Now that Pride Month (in most countries) has come to a close, rainbow social media icons, logos and content have likely been less visible from your everyday brands. Participating in Pride Month is important to many companies (including ours) to connect their values and stand in alliance with the marginalized LGBTQ+ community. In addition, it is an opportunity to publicly stand for policies, products, services and/or changes that help raise awareness about issues facing the community. It’s a way to build bridges to understanding.
The LGBTQ+ community makes up approximately 4.5% of the US population but accounts for 8% of the country’s disposable income, according to a 2020 report from Kearney. That’s —approximately $1 trillion in disposable income for brands to cash in on. (In Canada, an estimated 3.3% of the population aged 15 and older identified as lesbian, gay or bisexual according to Canadian Community Health Survey data from 2015 to 2018.) LGBTQ+ consumers are more likely than members of other groups to seek out brands that represent and include them, to reward those that show support of LGBTQ+ friendly media and causes. They will also remain loyal to brands that are loyal to them.
Creating these bridges make economical sense for many companies, but for brands that view Pride Month as only a marketing and sales opportunity will face negative repercussions. What happens when brands do not run their companies in a way that is inclusionary to the LGBTQ+ community? Their public display of “solidarity” is quickly labelled Pinkwashing, and they face ridicule and backlash from all sides.
According to Wikipedia, “Pinkwashing is a term used to describe the action of using gay-related issues in positive ways in order to distract attention from negative actions by an organization, country or government. In the context of LGBT rights, it is used to describe a variety of marketing and political strategies aimed at promoting products, countries, people or entities through an appeal to gay-friendliness, in order to be perceived as progressive, modern and tolerant. […] Pinkwashing has been criticized as being deceptive […].”
Commetric’s Social Media Analytics analyzed that Disney had the highest media impact this year with its Pinkwashing controversies. “The company released its Rainbow Disney 2021 collection, put a prominently positioned carousel of LGBTQ+ titles on its homepage, and donated to LGBTQ+ organizations around the world, but many media outlets reported that the company has found itself at the centre of a sexual orientation discrimination lawsuit brought by an executive employee.”

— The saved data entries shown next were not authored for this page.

F at the Mo(110)/TiN(111) coincidence interface with N-terminated TiN, most stable site, one solute atom per 0.98 nm², matched at 14:13 surface cells, rotated by 0.8°, TiN strained by 0.2% and -2.7% by r2SCAN meta-GGA (remark: an idealized interface, with no sites tried inside the TiN) → shortest F–Mo interatomic distance involving the solute 2.07 Å, shortest F–N interatomic distance involving the solute 2.62 Å, Bader charge on the F solute atom -0.75 e, V_Voronoi of the F solute 14.1 Å³
fluorine at the Σ9 (221)[1-10] symmetric tilt grain boundary in bcc molybdenum, most stable site, one solute atom per 0.89 nm² by r2SCAN meta-GGA → shortest F–Mo interatomic distance involving the solute 2.19 Å, Bader charge on the F solute atom -0.81 e, V_Voronoi of the F solute 13.7 Å³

Calculated properties

formula, symmetry, method, remark, average electron effective mass [m_0]
Hf4TeS3H4Br4, R3m, r2SCAN+D3(BJ), -, 0.73
Fr3KBrCl3, "Amm2, No. 38", r²SCAN, -, 0.38
KNaSrCaBr6, "R3, No. 146", DFT-LDA, -, 0.33
MgHgTeSe, "Pm, No. 6", r²SCAN, -, 0.11
Cd4At7Cl, "P1, No. 1", optPBE-vdW, -, 0.20
Li2HPS4, "P1, No. 1", GGA-PBEsol, doubtful, 1.28
CsKAgSb, Ama2, HISS, -, 0.36
Cd2SnGeP3As, "P1, No. 1", GAM, -, 0.05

Companies must ensure their LGBTQ+ initiatives in June are not Pinkwashing their global policies that are not LGBTQ+ friendly. Companies need to secure their policies as inclusive and not simply part of a marketing ploy created to jump on the rainbow bandwagon, otherwise, they will have a Public Relations crisis on their hands.
Pride Month gives businesses the opportunity to realize that it should not be business as usual and that they should not ignore the LGBTQ+ community. However, their LGBTQ+ actions and words must match their intentions throughout the organization. They must actively demonstrate they are LGBTQ+ friendly by committing to publically standing in alliance with the LGBTQ+ community, making changes that help raise awareness about issues facing the community and take action on their own internal policies to make them inclusive. They also need to consistently communicate their inclusive environment publicly and remain committed throughout the year.
During Pride Month this year, we attended My G Work’s WorkPride Week over five days to learn about how we can better communicate to ensure a more inclusive consultancy and messaging for our clients. Their main sponsor showcased time and time again how they make inclusion for the LGBTQ+ community a priority. There are always opportunities to improve language, messaging and policies so we should all commit to supporting inclusion, diversity and equity at every turn.